There’s been no shortage of articles on gaming and education this month, and today’s pick is a piece I found on MindShift about the difference between gaming and gamification. In it, Frank Catalano tackles the often ambiguous terminology which surrounds teaching games. Being able to use terminology to identify a game is important since, according to Catalano, “everything game-like is not a game.”
The artice highlights three different terms which can be used to describe teaching games. Gamification refers to making a game out of something which isn’t designed to be a game. For example, many companies will reward customers with badges or points when they purchase products. It’s the company’s way of saying thank you to their customers, and it provides a nice incentive to shop with them again.
Simulation is the next major category, and this one is pretty straight-forward. Games like The Sims or SimCity recreate scenarios which players will manipulate in order to achieve a desired result.
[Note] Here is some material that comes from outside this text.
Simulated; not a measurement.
{"formula": "Mg3Sn", "space_group": "P6_3/mmc", "property": "surface energy and work function", "of": {"face": "(1 0 -1 0)", "termination": "MgSn, with 2 Mg at 0.91 Å beneath it as cut"}, "method": {"name": "r²SCAN on a slab", "program": "dft", "known_error": "In our r²SCAN tests, work functions were 0.2 eV too low on average and up to 0.7 (37 faces of 16 crystals), and five elements' mean surface energies within 21% of measurement; compounds' are untested."}, "notes": ["The surface stress is rough: in our test on one face of a metal, it went from 0.8 to 1.9 N/m with the mesh and the thickness.", "The cut breaks 24.5 Mg–Sn (3.14 to 3.17 Å) and 12.3 Mg–Mg (3.16 Å) bonds per nm², for the two new faces together.", "The slab is bare and stoichiometric. A learned potential (PET-OMat) chose its cut and starting positions, from which r²SCAN relaxed it. A reconstruction may have been missed, and no other thickness was tried.", "The values leave out spin–orbit coupling.", "The remaining notes are on the crystal's structure and ground state.", "A real form can lie above another if it is made at high pressure or temperature. DFT can also misrank two forms, as r²SCAN puts rutile above anatase, and hcp Co above bcc."], "caution": "The crystal's structure or ground state is in some doubt; see the notes after the results.", "structure": {"cell": {"a": 6.28, "c": 5.194}, "sites": [["Mg", "6h", 0.8342, 0.6684, 0.25], ["Sn", "2c", "1/3", "2/3", 0.25]], "relaxed_in": "r²SCAN", "starting_structure": "a calculated one from the Materials Project", "slab": {"atoms": 24, "thickness_A": 16.3, "surface_cell": {"a": 5.19, "b": 6.28, "gamma": 90.0}}}, "values": {"surface_energy_J_per_m2": 0.57, "work_function_eV": 4.0, "tensile_surface_stress_averaged_over_directions_N_per_m": 1.2, "outer_atoms_move_out_from_slab_middle_A": {"Mg": 0.02, "Sn": -0.07}}, "ground_state": {"method": "r²SCAN", "program": "dft", "energy_above_hull_meV_per_atom": 83, "magnetic_order": "none"}, "notes_on_the_results": {"notes": ["Another cut of this face gives 0.63 J/m².", "The remaining notes are on the crystal's structure and ground state.", "Another structure of this formula, one from the Materials Project in space group Pm-3m, lies 32 meV per atom below the crystal."]}, "run_times": {"this_property": ["The learned potential PET-OMat, first guess at the structure, which DFT may not use (8 atoms): 8 s on 4 vCPUs (AMD EPYC).", "The learned potential PET-OMat, screening and relaxations of candidate slabs, 3 runs (at most 112 atoms): from 36 s (1 face) to 2.2 min (12 faces) on 16 vCPUs (AMD EPYC), summing to 3.4 min.", "r²SCAN relaxation in a fixed cell, 5 runs (24 atoms, cell with vacuum): from 15 s (36 k-points, 4 steps) to 30 s (36 k-points, 5 steps) on 16 vCPUs (AMD EPYC), summing to 1.8 min.", "r²SCAN single point, 5 runs (24 atoms, cell with vacuum): from 11 s to 24 s (both of those: 81 k-points) on 16 vCPUs (AMD EPYC), summing to 87 s.", "r²SCAN single point, 3 runs (8 atoms): from 11 s (1,053 k-points) to 46 s (1,188 k-points) on 4 vCPUs (AMD EPYC), summing to 92 s.", "Together these used 1.9 vCPU-hours.", "These runs were for 5 cuts of its faces together."]}}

Depending on your play style, the fate of your Sims can be either good or bad, but in the process, you learn something about managing your Simoleons (or money, in the real world), juggling multiple careers, and cultivating diverse relationships with people in your neighborhood.
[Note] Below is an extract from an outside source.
"between fields of ±1 MV/cm": 16.1}}}}, "changes": {"from": "Hf0.5Zr0.5O2 with Ba on 3.12% of the cation sites and compensating vacancies on 1.56% of the O sites, as a (001) film at 0% biaxial strain", "the polar phase's static permittivity normal to the film": {"r²SCAN+rVV10": 5.4, "PBEsol": 6.0, "LDA": 3.2, "methods_agree_on_the_sign": "yes"}, "the polar phase's e33, in C/m²": {"r²SCAN+rVV10": -1.4, "PBEsol": -1.48, "LDA": -0.81, "methods_agree_on_the_sign": "yes"}, "the polar phase's d33 with its plane clamped, in pm/V": {"r²SCAN+rVV10": -6.25, "PBEsol": -7.31, "LDA": -3.29, "methods_agree_on_the_sign": "yes"}, "the tetragonal phase's static permittivity normal to the film, with its fourfold axis in the film's plane": {"r²SCAN+rVV10": 4.3, "r²SCAN": -1.1, "PBEsol": -1.1, "LDA": 1.6, "methods_agree_on_the_sign": "no"}}, "r²SCAN+rVV10_structure_of_the_polar_phase": {"cell_A": [[10.86, 0.0, 0.0], [0.0, 10.388, 0.0], [0.005, -0.002, 10.027]], "fractional_positions": {"Ba": "0.0088 0.0246 0.0170", "Hf": "0.9815 0.9907 0.4967; 0.0159 0.7508 0.2448; 0.9796 0.5030 0.5025; 0.0174 0.2589 0.7404; 0.7326 0.7585 0.5002; 0.7261 0.2506 0.4968; 0.5198 0.7553 0.7516; 0.5146 0.7547 0.2489; 0.4875 0.4952 0.9987; 0.4835 0.4957 0.4956; 0.5152 0.2564 0.7479; 0.2649 0.9868 0.2540; 0.2391 0.7496 0.9954; 0.2296 0.7560 0.4997; 0.2513 0.2624 0.9886", "Zr": "0.0133 0.7600 0.7550; 0.9810 0.4867 0.9958; 0.0074 0.2684 0.2746; 0.7696 0.9936 0.7502; 0.7596 0.9896 0.2511; 0.7414 0.7585 0.0028; 0.7633 0.4920 0.7501; 0.7610 0.4936 0.2493; 0.7270 0.2550 0.9978; 0.4875 0.9886 0.9981; 0.4819 0.9884 0.5027; 0.5089 0.2552 0.2507; 0.2643 0.9854 0.7555; 0.2682 0.4954 0.7431; 0.2612 0.4906 0.2472; 0.2368 0.2499 0.4975", "O": "0.8587 0.8556 0.8711; 0.8926 0.8613 0.6254; 0.8542 0.8635 0.3823; 0.8801 0.8380 0.1350; 0.9310 0.5927 0.8268; 0.8177 0.5978 0.5747; 0.9279 0.5925 0.3264; 0.8148 0.5837 0.0732; 0.8539 0.3600 0.8776; 0.8975 0.3691 0.6283; 0.8550 0.3584 0.3802; 0.8962 0.3503 0.1281; 0.9195 0.1068 0.7979; 0.8132 0.0902 0.5600; 0.9322 0.0908 0.3126; 0.7942 0.0971 0.0808; 0.6111 0.8887 0.8776; 0.6403 0.8861 0.6269; 0.6041 0.8852 0.3772; 0.6382 0.8861 0.1276; 0.6804 0.6539 0.8253; 0.5682 0.6525 0.5760; 0.6789 0.6539 0.3268; 0.5682 0.6534 0.0777; 0.6050 0.3896 0.8748; 0.6450 0.3829 0.6270; 0.6045 0.3876 0.3774; 0.6383 0.3872 0.1271; 0.6718 0.1534 0.8244; 0.5643 0.1525 0.5751; 0.6722 0.1535 0.3257; 0.5521 0.1565 0.0749; 0.3667 0.8546 0.8799; 0.3903 0.8582 0.6307; 0.3559 0.8552 0.3798; 0.3963 0.8649 0.1306; 0.4326 0.5959 0.8267; 0.3197 0.5955 0.5720;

Granted, all of these lessons are buried far beneath the surface of The Sims, so you may not be aware you are learning anything at all. But there are educational simulations out there which are currently teaching students in a more practical sense about the environment, resource management, and professional development.
The last category is entitled (Simply) Games. These are educational titles which self-identify as games and are designed to teach. They usually rely on some sort of reward system, and there is an end goal of “winning” when you play. In my opinion, this category of games has the potential to be the most fruitful since it fully encompasses all of the mechanics which make gaming great. The downside, of course, is that these titles may become so “game-like” that students cease learning and regard them as nothing more than the stack of Wii discs sitting by their TV.
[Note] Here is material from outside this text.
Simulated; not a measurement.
{"series": "On InF₃(01-12), one In atom takes one HCOO after another", "what_changes": "their number", "about": "These values are gathered from the members' own records, and the series may have further members that aren't given here. A pair of members is compared in the methods that have both. The methods disagree on it if two put it in opposite orders, each by more than any stated margin, and it's otherwise too close to tell if one is within that margin. Signs are counted likewise. A percentage is null where the mean size is within the margin. Agreement between methods doesn't show that they're right.", "quantities": [{"quantity": "the energy to take up the last ligand from its acid, in eV", "methods_and_checks": ["A model of a step in thermal atomic layer etching. Materials and reagents are varied systematically, so this pair needn't be a known or workable etch. Each value is the energy of its equation's right side less the left, so a large positive one is a very unfavourable step. What isn't in square brackets is a gas. Each gas is the one written molecule, though some would condense or form dimers, as those of Al and Ga do strongly. Plane-wave PAW DFT, with no zero-point terms. Learned potentials proposed the structures, r²SCAN+rVV10 converged them, and any other method is a single point on those. RPBE has no dispersion term, so can put a state that dispersion binds, as it does a large adsorbed molecule, far too high. This sort missed our check against the temperatures at which chlorosilanes and TiCl₄ begin to etch fluoride powders, which tests only an order. Over 17 cases, the energy of an atom's whole removal from one flat face in r²SCAN+rVV10 put 28 of 38 like pairs (74%) in the measured order, where the mark was 75% and chance gives 50%. Those cases rest on seven slabs, and no other ligand or sort of surface was tested. With two or more ligands on the atom, one search alone can miss a far lower form. On matching slabs of Hf and Zr compounds, its summed uptakes agreed within about 0.2 eV for one ligand, but with more they differed by 0.6 to 1.5 eV in 10 of 38 pairs. With a deeper search on both, 10 of 64 pairs still differed by 0.5 to 3.0 eV."], "members": [{"member": "1", "note": "[surface] + HCOOH → [In with 1 HCOO] + HF.", "r²SCAN+rVV10": -0.64, "HSE06-D3(BJ)": -0.67, "rev-vdW-DF2": -0.59, "RPBE": -0.3, "ωB97M-V": -0.65}, {"member": "2", "note": "[In with 1 HCOO] + HCOOH → [In with 2 HCOO] + HF. By a learned potential, the surface with 2 HCOO on its In atom and 2 F fewer is metastable by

This brings me to my final thought, which is that the most enriching experiences I’ve had with video games haven’t come from games which were labeled “educational.” To me, games are at their best when they make you realize you are learning as an afterthought. Over the years, I’ve been quietly takes notes on how video games have had a positive impact on my life. They’ve helped me improve my hand-eye coordination, critical thinking, and problem solving skills.
When I was recently taking a course about website design, The Sims 3 was my go-to place for trying out what I had learned about C.R.A.P. (contrast, repetition, alignment, proximity). In my opinion, looking at a video game and independently finding its value– that is to say, identifying how it works for you, and not necessarily the market at large– is one of the best things you can do for yourself when you play.